The pure width-2 path above is intentionally absurd and should not be expected to get strong MNIST loss. For a run that actually learns MNIST, use the MLP head:
cargo run --release -- train-mlp \
--head /media/andrew-peterson/HardDrive/deep_net/mlp_head_128.bin \
--hidden 128 \
--steps 1000 \
--batch 128 \
--lr 0.05
cargo run --release -- train-mlp \
--head /media/andrew-peterson/HardDrive/deep_net/mlp_head_128.bin \
--hidden 128 \
--steps 4000 \
--batch 128 \
--lr 0.03
cargo run --release -- eval-mlp \
--head /media/andrew-peterson/HardDrive/deep_net/mlp_head_128.bin \
--hidden 128 \
--samples 10000 \
--batch 256On this machine that reached:
test loss: 0.174178
test acc: 0.951
This is the practical-good-loss path, not the pure streamed width-2 core. The honest next step is to splice the good MNIST head into the deep experiment as a residual/identity branch, or to widen the counted core beyond 2.
For the version where the counted layers do the real work, use the dense core:
h = h + alpha * activation(h W_i + b_i)
where h has configurable width and each counted layer has a full dense
width x width matrix plus bias. Use the 10M-layer width-4 command in
Main Run for the current depth stunt; the shorter command below is just a
quick dense-core learning check.
cargo run --release -- train-dense \
--layers 10000 \
--width 32 \
--weights /tmp/deep_net_dense_10k_w32.bin \
--head /tmp/deep_net_dense_10k_w32_head.bin \
--steps 1000 \
--batch 1 \
--chunk-layers 1000 \
--layer-lr 0.01 \
--head-lr 0.01 \
--report-every 200For the long width-4 depth stunt, softsign is the current default. It keeps
the same residual dense-layer shape but avoids billions of expensive tanh
calls.
Calibration on this machine:
10M width-4 tanh step: 28.46s with native release build
10M width-4 softsign step: 10.76s with native release build
10M width-4 ReLU step: 11.11s with native release build
10M width-4 softsign step: 5.3s with native release + width-4 unrolled kernel
10M width-4 softsign step: 1.9-2.1s with AVX2 batch-lane kernel
10M width-4 softsign step: 1.0-1.2s with AVX2 + in-memory weights
On the 100-layer width-4 learning sweep:
tanh: loss 0.963126, acc 0.704
softsign: loss 1.007459, acc 0.694
ReLU: loss 1.189358, acc 0.651
ReLU is almost as fast as softsign, but it learned worse in the quick width-4 sweep. Softsign is the better default for the long run unless a longer ReLU sweep proves otherwise.

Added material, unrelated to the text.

Within r²SCAN, tantalum metal in Im-3m, #229 (in compression along [111], other stresses relaxed) (remark: past the first instability in r2SCAN) is found to have a distance between the Ta-Ta neighbours that the load stretches most (at 10% compressive strain) of 2.937 Å, a distance between the Ta-Ta neighbours that the load stretches most (at 12% compressive strain) of 2.952 Å, a distance between the Ta-Ta neighbours that the load stretches most (at 14% compressive strain) of 2.965 Å, a distance between the Ta-Ta neighbours that the load stretches most (at 16% compressive strain) of 2.977 Å, a distance between the Ta-Ta neighbours that the load stretches most (at 18% compressive strain) of 2.992 Å and a distance between the Ta-Ta neighbours that the load stretches most (at 20% compressive strain) of 3.002 Å.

The width-4 softsign path has a hand-unrolled AVX2 kernel over the batch dimension. It processes 8 MNIST samples per vector lane group and falls back to the scalar unrolled kernel for non-AVX2 machines or non-softsign activations.
--in-memory loads the full dense weight file into RAM, trains there, and
writes it back once at the end. For 10M width-4 this uses about 1 GB resident
memory and avoids per-step file writeback.
A 10k-layer width-32 smoke run reached:
1000-sample test loss: 0.744920
1000-sample test acc: 0.765
after 1200 online updates. That is not yet good MNIST, but it is already far past the width-2 bottleneck and shows the dense counted core can learn.
Approximate dense storage at 100M layers:
width 8: 28.8 GB
width 16: 108.8 GB
width 32: 422.4 GB
width 64: 1664.0 GB
Width 64 does not fit the current 1.3 TB free-space budget. Width 32 fits, but one exact SGD step has a disk I/O floor around 1.27 TB, so the practical next targets are width 32 at 1M-10M layers, or width 16 at higher depth.